Notably, feature weighting maintains method ordering; FW-iGS outperforms FW-GSx and FW-RD, mirroring the original iGS's dominance without weighting. The enhancement is robust to the regularization parameter λ and resilient to the introduction of correlated or irrelevant features.
Performance gains are preserved when using nonlinear regression models (e.g., regression trees) for prediction; feature weighting from linear and nonlinear model coefficients are equally effective, making the approach broadly applicable regardless of predictor architecture.
Multi-Task ALR
On multi-task datasets (VAM, Energy Efficiency), FW-MT-GSx and FW-MT-iGS achieve lower RMSE and higher CC than their unweighted counterparts, with FW-MT-iGS yielding the best performance due to its more comprehensive diversity criteria.

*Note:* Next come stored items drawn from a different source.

r2SCAN predicts that Hf₃NbC₄ (space group No. 221) has an energy of formation of -0.98 eV/atom.

r2SCAN+rVV10 gives Ba2HOBr (space group Cmme) an energy of formation of -2.15 eV/atom.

We ran r2SCAN and r2SCAN+rVV10 on BaZnSe2 (Pnma) and found that its high-frequency dielectric constant is 5.43, its ionic dielectric constant is 6.33, its refractive index is 2.33, its birefringence Δn is 0.077, its sub-bandgap reflectance is 0.160 and its electronic polarizability is 16.5 Å³ per formula unit.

Formula, Space group, Theory, Spin polarisation of current [%]
UY₃Li₄S₈, "R3̄m, #166", r²SCAN, 99
PuCm₂O₆, "P3̄m1, #164", r²SCAN+U, 100
EuTcP₂O₈, "C2/m, #12", r²SCAN, 100
AgSeO3, P21/m, r²SCAN+rVV10, 1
First-principles data

| compound | symmetry | case | method | remark | result |
|---|---|---|---|---|---|
| amorphous indium gallium zinc oxide with an atomic ratio of In:Ga:Zn = 5:1:6 | - | In atom (bonded to 5 O; 2.79 Å from the defect) at an O vacancy holding two H (charge +2; as one H on metal and a hydroxyl; the missing O was bonded to 1 In, 1 Ga and 1 Zn; nearest metals Zn at 1.7 Å, Ga at 2.0 Å, In at 2.8 Å, Zn at 3.3 Å and Zn at 3.3 Å) | LAK on r²SCAN geometries | such values missed their lab check, which had only other elements; a learned potential made the glass | C_Q (e²qQ/h) of ¹¹⁵In 237 MHz |
| dicobalt hexacarbonyl tert-butylacetylene adsorbed on Ru(0001), with a quarter layer of O in hcp hollows (2×2) | - | coverage 0.57 per nm², reacted: split into Co2C12H9O6 (on O and Ru) and H (on Ru), 1 C-H bond opened | vdW-DF2 | not checked against measurements; other products may be lower | adsorption energy of the reacted state relative to the gas-phase molecule (negative if exothermic) -0.66 eV |
| a free-standing (111) film of 5 cation layers cut from non-polar orthorhombic (Pbcn) Hf0.5Zr0.5O2 | - | indexed on a 4.9 × 5.7 × 5.2 Å cell, Hf and Zr in alternate planes, with 4 H2O taken up on each face per 48 Å² cell | r²SCAN+rVV10 | not checked against measurements; some molecules are loosely bound and turn easily; sensitive to the arrangement of H; the k-mesh can miss a band edge | ionization energy of the surface with the higher vacuum level 7.32 eV; ionisation potential referenced to the lower of the two faces' vacuum levels 6.57 eV; electron affinity of the surface with the higher vacuum level 2.22 eV; electron affinity Eea of the termination with the lower vacuum energy 1.47 eV; calculated bandgap (counting any surface states) 5.10 eV |
| InGaZnO₄ | P2/m | Al_{Ga}-Mg_{Zn} pair, Ga and Zn ordered in rows, charge 0, atom: Al with 5 O at 1.80 to 2.08 Å, part of the defect | HSE06 ΔSCF on r²SCAN geometries | such values missed their lab check, which had only other elements | Al 2p core-level shift with respect to Al_Ga in the 0 charge state -0.02 eV |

Feature weighting consistently improves selection, regardless of the balance or relative importance across tasks.
Implications
Practical Implications
The use of ridge regression-derived feature weighting in inter-sample-distance calculations leads to more robust, scale-invariant, and relevance-aware sample selection in ALR. The improvements are easy to implement and compatible with both linear and nonlinear models, making them immediately practical for real-world applications in regression with expensive label acquisition, including affective computing, energy prediction, and industrial process monitoring.
Feature weighting mitigates issues from redundant or irrelevant features and is insensitive to feature scaling. Initialization choice and the number of labeled samples have little influence on the relative benefit of feature weighting, which can be decoupled from initial sample selection strategies.
Theoretical Implications
The results empirically validate the hypothesis that feature importance should be incorporated into representativeness and diversity metrics in ALR. The approach enables richer integration of model-dependent information into the active learning loop, potentially stimulating future work on theoretical guarantees relating to convergence, sample efficiency, and statistical consistency.
Extensions
The methodology is not limited to pool-based ALR for regression. It can be applied to stream-based ALR settings and classification tasks where inter-sample distance is used for diversity/representativeness estimation. However, methods relying solely on informativeness (uncertainty, disagreement) do not directly benefit, as feature weighting impacts only distance-based selection.
Conclusion
Incorporating feature weighting based on regression coefficients into pool-based sequential ALR algorithms yields consistent performance improvements in both single-task and multi-task settings, across a variety of datasets and model architectures. The approach addresses fundamental biases in sample selection, ensuring scale, unit, and redundancy invariance in distance metrics. Broader application to stream-based and classification ALR settings is straightforward wherever distance computations drive the selection protocol. The empirical evidence supports the adoption of feature weighting as a standard enhancement in practical ALR systems. Future avenues include theoretical analysis, integration into stream-based frameworks, and the study of sample weighting in cluster-based batch selection.